With no pause between books how could I possibly reflect on what I’d read, something I ask my students to do after reading a book? Of course, I couldn’t. Stopping after each book, thinking for a bit, or even writing about it, is not something that experienced readers do an awful lot of. Of course we internalise what we read – I could talk about ‘Our Man in Havana’ for hours if you asked – but good readers can do that. We live the lives of readers and the reflection part is built in, ingrained in what we do. Our students don’t often have habit that yet.
I return to teaching tomorrow and will, for the first time, meet about 150 new students. Some of them may have been with me before but I like to spend that first day, or at least some of the time, talking about the reading we will be doing and why it is important for them. Each will have a reading journal – they will write in that once or twice a fortnight – and part of their role will be to write about the things which I now take for granted. However, to begin with anyway, it will be more important to get books into their hands. The refection bit will come later.
When it coms to reluctant readers it is important to remember that the quality of the book itself might not be the most important thing at the beginning. I’m happy for them to choose any book to start with just to get that habit on its way. Many of these guys will be coming to us with negative reading experiences so rejection of their early choices merely adds to that. Let them choose whatever they want: when they start to read you can begin to push books over their desk towards them, once you get to know them. And I won’t worry whether they choose to reflect too much on those books.

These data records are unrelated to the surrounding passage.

Si 3.845 4.44 9.139
Si 7.69 4.44 9.139
Si -1.922 7.769 9.139
Si 1.922 7.769 9.139
Si 5.767 7.769 9.139
Ni 0 0 9.924
Ni 3.845 0 9.924
Ni 7.69 0 9.924
Ni -1.922 3.33 9.924
Ni 1.922 3.33 9.924
Ni 5.767 3.33 9.924
Ni -3.845 6.659 9.924
Ni 0 6.659 9.924
Ni 3.845 6.659 9.924
Si 0 2.22 10.709
Si 3.845 2.22 10.709
Si 7.69 2.22 10.709
Si -1.922 5.55 10.709
Si 1.922 5.55 10.709
Si 5.767 5.55 10.709
Si -3.845 8.879 10.709
Si 0 8.879 10.709
Si 3.845 8.879 10.709
Si -1.906 3.327 12.284
Si 1.934 3.324 12.281
Si 5.776 3.324 12.287
Si -3.832 6.656 12.283
Si 0.004 6.658 12.296
Si 3.853 6.655 12.287
Si -5.752 9.981 12.289
Si -1.912 9.981 12.296
Si 1.93 9.978 12.279
Ni 0.022 2.219 13.039
Ni 3.849 2.218 13.046
Ni 7.702 2.206 13.025
Ni 1.93 5.539 13.038
Ni 5.781 5.549 13.036
Ni 3.848 8.874 13.035
Ni -1.922 5.545 13.052
Ni -3.83 8.863 13.053
Ni 0.017 8.881 13.057
Si 1.926 1.091 13.935
Si 5.766 1.109 13.94
Si 9.646 1.106 13.907
Si -0.006 4.436 13.929
Si 3.86 4.44 13.926
Si 7.7 4.425 13.928
Si 1.928 7.758 13.936
Si 5.768 7.776 13.93
Si -1.894 7.763 13.955
Si 7.729 2.173 15.326
Si 0.032 2.238 15.401
Si 3.805 2.215 15.394
Si -1.939 5.544 15.424
Si 1.904 5.513 15.375
Si 5.806 5.568 15.372
Si -3.815 8.842 15.411
Si 0.035 8.895 15.438
Si 3.82 8.901 15.383
Ni 1.91 1.066 16.182
Ni 9.686 1.11 16.153
Ni 5.746 1.152 16.191
Ni -0.019 4.442 16.177
Ni 7.673 4.381 16.178
Ni 3.888 4.459 16.171
Ni 1.943 7.714 16.183
Ni -1.862 7.759 16.204
Ni 5.736 7.788 16.176
Ni 7.778 2.129 17.505
Ni 0.007 2.246 17.641
Ni 3.814 2.22 17.62
Si 5.795 3.303 17.601
Ni 1.885 5.504 17.59
Ni 5.819 5.566 17.602
Si 3.834 6.672 17.585
Ni -3.826 8.832 17.632
Ni 3.802 8.944 17.613
Ni -1.952 5.518 17.659
Ni 0.079 8.928 17.679
Si 0.006 6.683 18.125
Si -5.732 9.967 18.086
Si -1.884 9.988 18.184
Si 1.932 3.324 18.286
Si 9.605 3.324 18.344
Si -3.833 6.644 18.321
Si 1.921 9.98 18.547
Ni 1.935 1.088 18.731
Ni 3.847 4.482 18.711
Ni 5.715 7.745 18.733
Ni -1.895 7.77 18.744
Ni 9.675 1.09 18.771
Ni 5.779 1.217 18.788
Ni 7.632 4.367 18.768
Ni 0.006 4.46 18.758
Ni 2.001 7.702 18.768
Ni 7.77 2.156 19.827
Ni 5.667 3.438 19.781
Ni 3.9 6.597 19.753
Relaxed structures from a DFT study of B at the coincidence interface of Rh(111) with bcc Ta(110)

They can include metastable forms and reference structures, such as a clean host or a free molecule. Learned potentials proposed many of the starting structures, and made any amorphous part.

A periodic cell (BRh83Ta40), relaxed in r2SCAN with the first 22 atoms held:
124
Lattice="-4.0309 6.9817 0 -6.7181 -6.9817 0 -1.6862 0.5122 24.852" pbc="T T T"
Ta -6.962 -2.056 20.617
Ta -7.423 0.761 20.642
Ta -2.049 0.761 20.642
Ta -5.618 4.926 20.617
Ta -9.33 -3.496 20.652
Ta -9.821 -0.754 20.651
Ta -4.446 -0.754 20.651
Ta -10.343 2.073 20.652
Ta -4.969 2.073 20.652
Ta -7.986 3.486 20.652
Rh -5.959 -2.443 22.842
Rh -4.616 4.539 22.842
Rh -7.479 -4.71 22.873
Rh -8.701 -2.368 22.888
Rh -7.414 -0.171 22.936
Rh -8.74 2.199 22.877
Rh -3.366 2.199 22.877
Rh -6.136 2.272 22.873
Rh -7.358 4.614 22.888
Rh -6.07 6.811 22.936
Rh -10.134 -0.016 22.974
Rh -4.759 -0.016 22.974
Rh -7.069 -6.073 0.299
Rh -8.384 -3.746 0.302
Rh -5.706 -3.719 0.276
Rh -9.745 -1.418 0.3
Rh -7.087 -1.385 0.319
Rh -4.37 -1.416 0.301
Rh -1.714 -1.384 0.318
Rh -5.724 0.909 0.299
Rh -8.426 0.955 0.323
Rh -3.051 0.955 0.327
Rh -7.04 3.236 0.3
Rh -4.364 3.263 0.273
Rh -7.059 -4.52 2.49
Rh -8.41 -2.198 2.496
Rh -5.725 -2.196 2.492
Rh -3.035 -2.197 2.493
Rh -9.755 0.129 2.491
Rh -7.071 0.136 2.498
Rh -4.385 0.129 2.494
Rh -1.696 0.138 2.496
Rh -8.405 2.47 2.49
Rh -5.713 2.461 2.487
Rh -3.033 2.468 2.498
Rh -4.38 4.786 2.491
Rh -5.716 -5.312 4.677
Rh -7.067 -2.99 4.692
Rh -4.378 -2.988 4.685
Rh -8.407 -0.661 4.697
Rh -5.723 -0.66 4.69
Rh -3.034 -0.662 4.69
Rh -7.063 1.671 4.686
Rh -4.382 1.669 4.689
Rh -1.694 1.672 4.681
Rh -5.727 3.993 4.687
Rh -3.042 3.994 4.694
Rh -4.381 6.32 4.679
Rh -7.077 -6.095 6.846
Rh -8.427 -3.781 6.879
Rh -5.727 -3.79 6.875
Rh -7.068 -1.457 6.885
Rh -9.75 -1.443 6.88
Rh -4.375 -1.448 6.882
Rh -8.403 0.88 6.88
Rh -5.724 0.883 6.883
Rh -3.035 0.873 6.884
Rh -7.075 3.204 6.892
Rh -4.385 3.196 6.888
Rh -5.714 5.53 6.885
Rh -7.105 -4.544 9.046
Rh -5.698 -2.282 9.03
Rh -4.365 4.718 9.043
Rh -8.418 -2.206 9.147
Rh -3.036 -2.231 9.109
Rh -9.741 0.118 9.069
Rh -7.059 0.055 9.092
Rh -4.406 0.092 9.073
Rh -1.654 0.07 9.064
Rh -8.421 2.411 9.107
Rh -5.755 2.439 9.088
Rh -3.068 2.387 9.096
B -8.573 -0.609 10.713
Rh -7.036 -3.012 11.257
Rh -5.635 -0.888 11.302
Rh -10.748 -0.837 11.314
Rh -3.025 -0.61 11.258
Rh -1.695 1.542 11.313
Rh -5.634 4.071 11.333
Rh -4.169 -3.235 11.446
Rh -9.893 1.64 11.351
Rh -4.654 1.579 11.367
Rh -2.924 3.787 11.396
Rh -7.333 1.089 11.498
Ta -8.364 -1.17 13.175
Ta -7.846 -3.974 13.516
Ta -11.328 0.197 13.523
Ta -3.431 1.473 13.537
Ta -6.424 2.876 13.521
Ta -5.442 -2.631 13.552
Ta -2.949 -1.382 13.576
Ta -5.901 0.154 13.599
Ta -8.871 1.583 13.634
Ta -4.066 4.338 13.569
Ta -9.812 -0.584 15.838
Ta -6.344 -4.765 15.923
Ta -9.305 -3.392 15.908
Ta -6.921 -1.973 15.857
Ta -4.449 -0.616 15.929
Ta -7.397 0.811 15.932
Ta -2.023 0.794 15.919
Ta -4.96 2.181 15.925
Ta -7.946 3.588 15.933
Ta -5.511 4.981 15.923
Ta -4.069 4.246 18.249
Ta -7.813 -4.132 18.267
Ta -5.427 -2.738 18.255
Ta -2.99 -1.354 18.275
Ta -8.371 -1.331 18.252
Ta -5.938 0.045 18.283
Ta -11.305 0.059 18.271
Ta -3.514 1.442 18.278
Ta -8.894 1.46 18.273
Ta -6.458 2.837 18.29

A slab (BRh84Ta40), relaxed in r2SCAN with the first 22 atoms held:
125
Lattice="-4.0309 6.9817 0 -6.7181 -6.9817 0 0 0 35.43" pbc="T T F"
Ta -6.312 -4.909 13.519
Ta -3.955 -3.496 13.519
Ta -6.962 -2.056 13.484
Ta -9.821 -0.754 13.518
Ta -4.446 -0.754 13.518
Ta -7.423 0.761 13.509
Ta -2.049 0.761 13.509
Ta -4.969 2.073 13.519
Ta -2.612 3.486 13.519
Ta -5.618 4.926 13.484
Rh -4.709 -4.783 15.744
Rh -7.479 -4.71 15.74
Rh -5.959 -2.443 15.709
Rh -3.366 2.199 15.744
Rh -6.136 2.272 15.74
Rh -4.616 4.539 15.709
Rh -8.701 -2.368 15.755
Rh -3.327 -2.368 15.755
Rh -7.414 -0.171 15.803
Rh -2.039 -0.171 15.803
Rh -10.134 -0.016 15.841
Rh -4.759 -0.016 15.841
Ta -7.837 -4.188 6.5
Ta -5.414 -2.789 6.498
Ta -8.371 -1.394 6.502
Ta -2.997 -1.394 6.502
Ta -5.955 0.002 6.5
Ta -0.58 0.002 6.5
Ta -8.911 1.397 6.505
Ta -3.537 1.397 6.505
Ta -6.493 2.794 6.5
Ta -4.071 4.192 6.498
Ta -6.356 -4.885 8.79
Ta -3.94 -3.489 8.78
Ta -6.897 -2.094 8.787
Ta -9.852 -0.696 8.788
Ta -4.477 -0.696 8.788
Ta -7.429 0.7 8.79
Ta -2.054 0.7 8.79
Ta -5.012 2.097 8.79
Ta -2.596 3.492 8.78
Ta -5.553 4.887 8.787
Ta -7.821 -4.192 11.138
Ta -5.429 -2.787 11.127
Ta -8.379 -1.393 11.138
Ta -3.005 -1.393 11.138
Ta -8.909 1.402 11.144
Ta -3.534 1.403 11.144
Ta -6.478 2.789 11.138
Ta -4.086 4.195 11.127
Ta -5.948 -0.001 11.155
Ta -0.574 -0.001 11.155
Rh -6.079 -5.49 18.037
Rh -7.389 -3.182 17.99
Rh -4.691 -3.208 18.016
Rh -6.055 -0.877 18.02
Rh -8.773 -0.847 18.035
Rh -3.397 -0.846 18.034
Rh -7.41 1.446 18.017
Rh -2.034 1.447 18.015
Rh -4.735 1.492 18.038
Rh -6.046 3.8 17.991
Rh -3.349 3.773 18.015
Rh -4.712 6.104 18.019
Rh -6.057 -3.957 20.204
Rh -7.406 -1.64 20.206
Rh -4.717 -1.641 20.209
Rh -2.032 -1.64 20.209
Rh -8.753 0.692 20.209
Rh -6.065 0.688 20.21
Rh -3.377 0.691 20.21
Rh -0.692 0.687 20.209
Rh -7.397 3.019 20.204
Rh -4.714 3.025 20.206
Rh -2.023 3.018 20.203
Rh -3.376 5.341 20.208
Rh -7.404 -4.741 22.391
Rh -4.712 -4.742 22.396
Rh -8.748 -2.415 22.397
Rh -6.059 -2.415 22.395
Rh -3.373 -2.416 22.403
Rh -10.089 -0.086 22.401
Rh -7.403 -0.085 22.396
Rh -4.716 -0.086 22.401
Rh -2.03 -0.088 22.404
Rh -6.06 2.242 22.398
Rh -3.373 2.24 22.396
Rh -4.716 4.566 22.401
Rh -6.066 -5.525 24.596
Rh -7.404 -3.19 24.584
Rh -4.713 -3.181 24.6
Rh -8.757 -0.864 24.596
Rh -6.05 -0.861 24.598
Rh -3.373 -0.865 24.612
Rh -7.404 1.463 24.605
Rh -4.716 1.467 24.605
Rh -2.025 1.453 24.597
Rh -6.061 3.791 24.607
Rh -3.378 3.802 24.6
Rh -4.719 6.118 24.619
Rh -6.006 -3.999 26.746
Rh -7.405 -1.573 26.744
Rh -2.088 2.982 26.746
Rh -4.717 -1.638 26.806
Rh -2.032 -1.642 26.791
Rh -8.752 0.685 26.805
Rh -6.058 0.689 26.791
Rh -3.372 0.686 26.794
Rh -0.691 0.685 26.805
Rh -7.406 3.016 26.794
Rh -4.721 3.017 26.79
Rh -3.377 5.34 26.81
B -7.407 -3.187 28.046
Rh -10.078 -0.078 28.944
Rh -4.712 -0.064 28.944
Rh -2.05 -0.098 28.942
Rh -6.056 2.244 28.946
Rh -4.736 4.554 28.945
Rh -4.695 -4.747 28.967
Rh -3.347 -2.422 28.95
Rh -7.395 -0.064 28.966
Rh -3.388 2.231 28.966
Rh -5.949 -2.349 29.145
Rh -7.406 -4.866 29.152
Rh -8.853 -2.352 29.16

A slab (BRh84Ta40), relaxed in r2SCAN with the first 22 atoms held:
125
Lattice="-4.0309 6.9817 0 -6.7181 -6.9817 0 0 0 35.43" pbc="T T F"
Ta -6.312 -4.909 13.519
Ta -3.955 -3.496 13.519
Ta -6.962 -2.056 13.484
Ta -9.821 -0.754 13.518
Ta -4.446 -0.754 13.518
Ta -7.423 0.761 13.509
Ta -2.049 0.761 13.509
Ta -4.969 2.073 13.519
Ta -2.612 3.486 13.519
Ta -5.618 4.926 13.484
Rh -4.709 -4.783 15.744
Rh -7.479 -4.71 15.74
Rh -5.959 -2.443 15.709
Rh -3.366 2.199 15.744
Rh -6.136 2.272 15.74
Rh -4.616 4.539 15.709
Rh -8.701 -2.368 15.755
Rh -3.327 -2.368 15.755
Rh -7.414 -0.171 15.803
Rh -2.039 -0.171 15.803
Rh -10.134 -0.016 15.841
Rh -4.759 -0.016 15.841
Ta -7.837 -4.188 6.5
Ta -5.414 -2.79 6.498
Ta -8.372 -1.395 6.501
Ta -2.997 -1.395 6.501
Ta -5.955 0.002 6.499
Ta -0.581 0.002 6.5
Ta -8.912 1.396 6.505
Ta -3.537 1.397 6.505
Ta -6.493 2.794 6.5
Ta -4.071 4.192 6.498
Ta -6.356 -4.885 8.79
Ta -3.94 -3.49 8.78
Ta -6.897 -2.094 8.787
Ta -9.852 -0.696 8.788
Ta -4.478 -0.696 8.788
Ta -7.429 0.7 8.79
Ta -2.054 0.7 8.79
Ta -5.012 2.097 8.79
Ta -2.597 3.492 8.78
Ta -5.554 4.887 8.787
Ta -7.821 -4.193 11.138
Ta -5.429 -2.787 11.127
Ta -8.379 -1.393 11.139
Ta -3.005 -1.393 11.138
Ta -8.909 1.402 11.144
Ta -3.534 1.402 11.144
Ta -6.478 2.789 11.138
Ta -4.086 4.195 11.127
Ta -5.948 -0.001 11.155
Ta -0.574 -0.001 11.155
Rh -6.079 -5.487 18.035
Rh -7.388 -3.18 17.99
Rh -4.691 -3.207 18.014
Rh -6.055 -0.875 18.021
Rh -8.771 -0.845 18.035
Rh -3.398 -0.846 18.034
Rh -7.409 1.448 18.017
Rh -2.035 1.448 18.016
Rh -4.735 1.495 18.035
Rh -6.044 3.802 17.99
Rh -3.347 3.776 18.016
Rh -4.711 6.107 18.02
Rh -6.055 -3.955 20.202
Rh -7.405 -1.635 20.208
Rh -4.716 -1.638 20.209
Rh -2.031 -1.638 20.206
Rh -8.75 0.694 20.208
Rh -6.065 0.69 20.208
Rh -3.377 0.694 20.207
Rh -0.69 0.69 20.207
Rh -7.397 3.021 20.205
Rh -4.713 3.027 20.203
Rh -2.022 3.021 20.2
Rh -3.374 5.343 20.206
Rh -7.404 -4.736 22.39
Rh -4.716 -4.737 22.396
Rh -8.746 -2.413 22.398
Rh -6.059 -2.414 22.393
Rh -3.371 -2.411 22.4
Rh -10.093 -0.084 22.397
Rh -7.402 -0.084 22.404
Rh -4.712 -0.083 22.399
Rh -2.027 -0.084 22.398
Rh -6.056 2.249 22.394
Rh -3.367 2.245 22.395
Rh -4.714 4.571 22.398
Rh -6.052 -5.506 24.595
Rh -7.402 -3.186 24.605
Rh -4.714 -3.183 24.603
Rh -8.742 -0.858 24.595
Rh -6.063 -0.858 24.599
Rh -3.372 -0.857 24.605
Rh -7.404 1.464 24.598
Rh -4.718 1.468 24.589
Rh -2.028 1.47 24.602
Rh -6.059 3.793 24.606
Rh -3.372 3.795 24.604
Rh -4.712 6.126 24.605
Rh -6.058 -3.96 26.778
Rh -7.406 -1.638 26.778
Rh -4.708 -1.63 26.777
Rh -2.028 -1.634 26.79
Rh -8.751 0.69 26.781
Rh -6.057 0.694 26.783
Rh -3.373 0.686 26.781
Rh -0.684 0.687 26.776
Rh -7.398 3.024 26.781
Rh -4.721 3.022 26.782
Rh -2.034 3.017 26.783
Rh -3.382 5.35 26.776
Rh -7.387 -4.722 28.937
Rh -4.72 -4.749 28.938
Rh -8.729 -2.402 28.938
Rh -6.072 -2.403 28.937
Rh -10.06 -0.066 28.927
Rh -7.404 -0.087 28.93
Rh -4.74 -0.07 28.93
Rh -6.063 2.215 28.929
Rh -3.375 2.243 28.949
Rh -3.455 -2.457 28.99
Rh -2.022 0.014 28.988
Rh -4.633 4.53 28.99
B -2.03 -1.632 30.054

A slab (BRh84Ta40), relaxed in r2SCAN with the first 22 atoms held:
125
Lattice="-4.0309 6.9817 0 -6.7181 -6.9817 0 0 0 35.43" pbc="T T F"
Ta -6.312 -4.909 13.519
Ta -3.955 -3.496 13.519
Ta -6.962 -2.056 13.484
Ta -9.821 -0.754 13.518
Ta -4.446 -0.754 13.518
Ta -7.423 0.761 13.509
Ta -2.049 0.761 13.509
Ta -4.969 2.073 13.519
Ta -2.612 3.486 13.519
Ta -5.618 4.926 13.484
Rh -4.709 -4.783 15.744
Rh -7.479 -4.71 15.74
Rh -5.959 -2.443 15.709
Rh -3.366 2.199 15.744
Rh -6.136 2.272 15.74
Rh -4.616 4.539 15.709
Rh -8.701 -2.368 15.755
Rh -3.327 -2.368 15.755
Rh -7.414 -0.171 15.803
Rh -2.039 -0.171 15.803
Rh -10.134 -0.016 15.841
Rh -4.759 -0.016 15.841
B -3.939 -3.49 5.669
Ta -3.016 -1.49 6.441
Ta -0.58 0.001 6.438
Ta -8.893 1.492 6.442
Ta -7.907 -4.245 6.49
Ta -5.717 -2.668 6.51
Ta -8.428 -1.358 6.476
Ta -5.955 0.001 6.487
Ta -3.481 1.36 6.479
Ta -6.193 2.67 6.513
Ta -4.003 4.247 6.488
Ta -3.941 -3.49 8.719
Ta -6.37 -4.868 8.77
Ta -9.867 -0.673 8.772
Ta -4.475 -0.718 8.773
Ta -7.433 0.72 8.775
Ta -2.04 0.675 8.774
Ta -2.597 3.491 8.812
Ta -5.539 4.869 8.768
Ta -6.957 -2.059 8.864
Ta -4.952 2.06 8.865
Ta -7.816 -4.186 11.145
Ta -5.418 -2.792 11.13
Ta -8.393 -1.381 11.148
Ta -3.007 -1.41 11.122
Ta -8.906 1.418 11.128
Ta -6.489 2.793 11.14
Ta -4.093 4.187 11.133
Ta -5.948 -0.002 11.158
Ta -0.574 -0.001 11.151
Ta -3.52 1.39 11.153
Rh -6.077 -5.488 18.036
Rh -7.387 -3.18 17.991
Rh -4.69 -3.206 18.016
Rh -6.054 -0.875 18.019
Rh -8.771 -0.846 18.034
Rh -3.396 -0.846 18.034
Rh -7.408 1.448 18.016
Rh -2.033 1.448 18.016
Rh -4.734 1.494 18.037
Rh -6.044 3.802 17.99
Rh -3.346 3.775 18.016
Rh -4.71 6.106 18.02
Rh -6.054 -3.955 20.204
Rh -7.404 -1.638 20.207
Rh -4.716 -1.638 20.207
Rh -2.029 -1.637 20.207
Rh -8.75 0.695 20.208
Rh -6.063 0.691 20.209
Rh -3.375 0.694 20.208
Rh -0.688 0.691 20.209
Rh -7.395 3.021 20.203
Rh -4.711 3.027 20.204
Rh -2.021 3.021 20.203
Rh -3.372 5.343 20.207
Rh -7.4 -4.736 22.394
Rh -4.711 -4.737 22.398
Rh -8.744 -2.411 22.401
Rh -6.056 -2.411 22.398
Rh -3.369 -2.411 22.401
Rh -10.087 -0.083 22.398
Rh -7.4 -0.083 22.398
Rh -4.712 -0.083 22.398
Rh -2.025 -0.083 22.398
Rh -6.056 2.246 22.394
Rh -3.367 2.245 22.398
Rh -4.713 4.57 22.397
Rh -6.056 -5.512 24.603
Rh -7.4 -3.185 24.605
Rh -4.713 -3.184 24.605
Rh -8.744 -0.858 24.604
Rh -6.057 -0.857 24.605
Rh -3.369 -0.858 24.604
Rh -7.4 1.469 24.603
Rh -4.713 1.47 24.603
Rh -2.026 1.469 24.603
Rh -6.056 3.796 24.605
Rh -3.369 3.797 24.605
Rh -4.713 6.124 24.605
Rh -6.058 -3.962 26.782
Rh -7.402 -1.635 26.784
Rh -4.715 -1.634 26.783
Rh -2.028 -1.635 26.783
Rh -8.745 0.692 26.783
Rh -6.058 0.693 26.782
Rh -3.371 0.692 26.783
Rh -0.684 0.693 26.782
Rh -7.403 3.02 26.784
Rh -4.715 3.02 26.782
Rh -2.028 3.02 26.784
Rh -3.372 5.347 26.783
Rh -7.399 -4.735 28.935
Rh -4.711 -4.735 28.936
Rh -8.742 -2.408 28.936
Rh -6.055 -2.407 28.935
Rh -3.367 -2.408 28.936
Rh -10.086 -0.08 28.935
Rh -7.399 -0.08 28.935
Rh -4.711 -0.08 28.935
Rh -2.024 -0.08 28.935
Rh -6.055 2.246 28.935
Rh -3.368 2.247 28.936
Rh -4.711 4.574 28.935

A slab (BRh84Ta40), relaxed in r2SCAN with the first 22 atoms held:
125
Lattice="-4.0309 6.9817 0 -6.7181 -6.9817 0 0 0 35.43" pbc="T T F"
Ta -6.312 -4.909 13.519
Ta -3.955 -3.496 13.519
Ta -6.962 -2.056 13.484
Ta -9.821 -0.754 13.518
Ta -4.446 -0.754 13.518
Ta -7.423 0.761 13.509
Ta -2.049 0.761 13.509
Ta -4.969 2.073 13.519
Ta -2.612 3.486 13.519
Ta -5.618 4.926 13.484
Rh -4.709 -4.783 15.744
Rh -7.479 -4.71 15.74
Rh -5.959 -2.443 15.709
Rh -3.366 2.199 15.744
Rh -6.136 2.272 15.74
Rh -4.616 4.539 15.709
Rh -8.701 -2.368 15.755
Rh -3.327 -2.368 15.755
Rh -7.414 -0.171 15.803
Rh -2.039 -0.171 15.803
Rh -10.134 -0.016 15.841
Rh -4.759 -0.016 15.841
B -6.352 -4.885 5.63
Ta -5.435 -2.881 6.431
Ta -2.997 -1.394 6.438
Ta -0.557 0.094 6.433
Ta -8.117 -4.076 6.517
Ta -8.372 -1.399 6.489
Ta -5.905 -0.029 6.471
Ta -8.628 1.278 6.525
Ta -3.599 1.34 6.494
Ta -6.43 2.851 6.486
Ta -4.122 4.219 6.473
Ta -6.354 -4.885 8.751
Ta -3.928 -3.502 8.76
Ta -6.892 -2.115 8.773
Ta -9.857 -0.677 8.774
Ta -4.466 -0.718 8.767
Ta -2.065 0.711 8.771
Ta -5.011 2.096 8.814
Ta -5.564 4.909 8.767
Ta -7.374 0.667 8.867
Ta -2.652 3.523 8.856
Ta -7.813 -4.196 11.143
Ta -5.43 -2.802 11.113
Ta -8.38 -1.393 11.143
Ta -3.004 -1.394 11.129
Ta -0.573 0.015 11.14
Ta -8.917 1.408 11.149
Ta -3.53 1.409 11.147
Ta -6.482 2.782 11.142
Ta -4.101 4.208 11.136
Ta -5.934 -0.014 11.163
Rh -6.077 -5.487 18.036
Rh -7.388 -3.18 17.99
Rh -4.69 -3.205 18.015
Rh -6.054 -0.875 18.019
Rh -8.771 -0.845 18.034
Rh -3.396 -0.845 18.034
Rh -7.408 1.448 18.016
Rh -2.034 1.448 18.016
Rh -4.734 1.494 18.036
Rh -6.044 3.802 17.99
Rh -3.346 3.776 18.015
Rh -4.71 6.107 18.02
Rh -6.054 -3.954 20.204
Rh -7.404 -1.637 20.207
Rh -4.715 -1.638 20.207
Rh -2.029 -1.637 20.207
Rh -8.75 0.695 20.208
Rh -6.063 0.691 20.208
Rh -3.375 0.695 20.208
Rh -0.688 0.691 20.208
Rh -7.395 3.021 20.203
Rh -4.711 3.027 20.204
Rh -2.021 3.021 20.202
Rh -3.372 5.343 20.207
Rh -7.4 -4.735 22.394
Rh -4.711 -4.737 22.398
Rh -8.744 -2.411 22.4
Rh -6.056 -2.411 22.397
Rh -3.37 -2.411 22.4
Rh -10.087 -0.083 22.398
Rh -7.4 -0.083 22.398
Rh -4.713 -0.083 22.398
Rh -2.025 -0.083 22.398
Rh -6.056 2.246 22.394
Rh -3.367 2.245 22.398
Rh -4.713 4.57 22.397
Rh -6.056 -5.512 24.603
Rh -7.4 -3.185 24.604
Rh -4.713 -3.184 24.605
Rh -8.744 -0.858 24.604
Rh -6.057 -0.857 24.604
Rh -3.369 -0.858 24.604
Rh -7.401 1.469 24.602
Rh -4.713 1.47 24.603
Rh -2.026 1.469 24.602
Rh -6.057 3.796 24.604
Rh -3.369 3.797 24.605
Rh -4.713 6.124 24.605
Rh -6.059 -3.962 26.782
Rh -7.402 -1.635 26.783
Rh -4.716 -1.634 26.782
Rh -2.028 -1.635 26.783
Rh -8.746 0.692 26.783
Rh -6.059 0.693 26.782
Rh -3.371 0.692 26.783
Rh -0.684 0.693 26.782
Rh -7.403 3.02 26.783
Rh -4.715 3.019 26.782
Rh -2.028 3.02 26.783
Rh -3.372 5.347 26.782
Rh -7.399 -4.735 28.934
Rh -4.712 -4.735 28.935
Rh -8.742 -2.408 28.935
Rh -6.055 -2.407 28.935
Rh -3.368 -2.408 28.935
Rh -10.086 -0.08 28.935
Rh -7.399 -0.08 28.935
Rh -4.711 -0.08 28.935
Rh -2.025 -0.08 28.935
Rh -6.056 2.246 28.934
Rh -3.368 2.247 28.935
Rh -4.712 4.574 28.935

While I don’t necessarily reflect on individual books any more, preferring to submerge myself into the act of reading, it is important that we remember that when we meet new classes. There is nothing worse than asking kids to write a book review, especially reluctant readers. Don’t concern them with chin scratching and reflecting. Reading is a habit not an isolated action. It’s more important that we begin the sometimes long process of allowing them to develop that habit, along with an awareness of what being a reader looks like. Some will get there quicker than others. But it’s hugely important that they do get there.
It’s not the first time I’ve heard it but when, at a lecture at Strathclyde University recently, Michael Apple stressed the point that ‘Education is political’ something resonated with me. At a time in Scotland when the gap between rich and poor has never been wider, it is a point that we should ignore at our peril. For, while school is and never should be seen as the place to solve all of society’s ills, it is incumbent on all of us to do our bit. Improving the literacy of all of our citizens is a political act. What’s more worrying is when education becomes a tool to be used for political gain.
The Scottish Government’s policy of reintroducing National Assessment is on its way. Despite attempts to discover where the policy originated or which research was accessed – see James McEnaney’s excellent work on this here – we are told merely that this is will be ‘for the best’. National Assessment seems to go against the grain of the principles of Curriculum for Excellent and, regardless of your thoughts on that, it is the Scottish Curriculum. Without the support of teachers it will become a policy fraught with tension and the Government will have a hard job of convincing us of the merits of these National Assessments.
What troubles me is that, in an era of massive constitutional upheaval and the louder and harsher calls for IndyRef2, SNP policy seems to be taking a surge to the right in order to attract traditional ‘No’ voters rather than stick to the more left leaning approaches which garnered so much support over the last ten years. No-one should pretend that the SNP are a left leaning party; they merely, cleverly, stepped into a hole left bare by the inadequacies of Scottish Labour. However, education is political but not a political tool. I want the best policies for the children in my class, not for the SNP.
I’m still not convinced how and why any new assessment will provide me with any information I don’t already have. I see a whole load of additional admin; I see a whole load of additional stress; I see league tables, which will be created regardless of the intentions of Government. Part of the change to Curriculum for Excellence was the focus on local needs and the increased value of the professional judgment of teachers. Those shouldn’t be followed with a ‘but’. I know how well my students are doing. Comparing them nationally at an early age seems nonsensical.
It’s not that I’m completely against Government intervention in Education; that would be daft. But if there is so much opposition to a policy which those in charge find difficult to justify beyond a few practiced lines then we really must start to question them. Along with slightly idealistic and simplistic approaches to Reading for Pleasure, which I write about here, I want to trust a Government which takes decisions based on current research and up-to-date thinking, not one which looks to cement it’s political foothold. I’m not convinced that’s the case at the moment. Education is a political football. Literacy is a political football. We shouldn’t allow anyone to play games with that.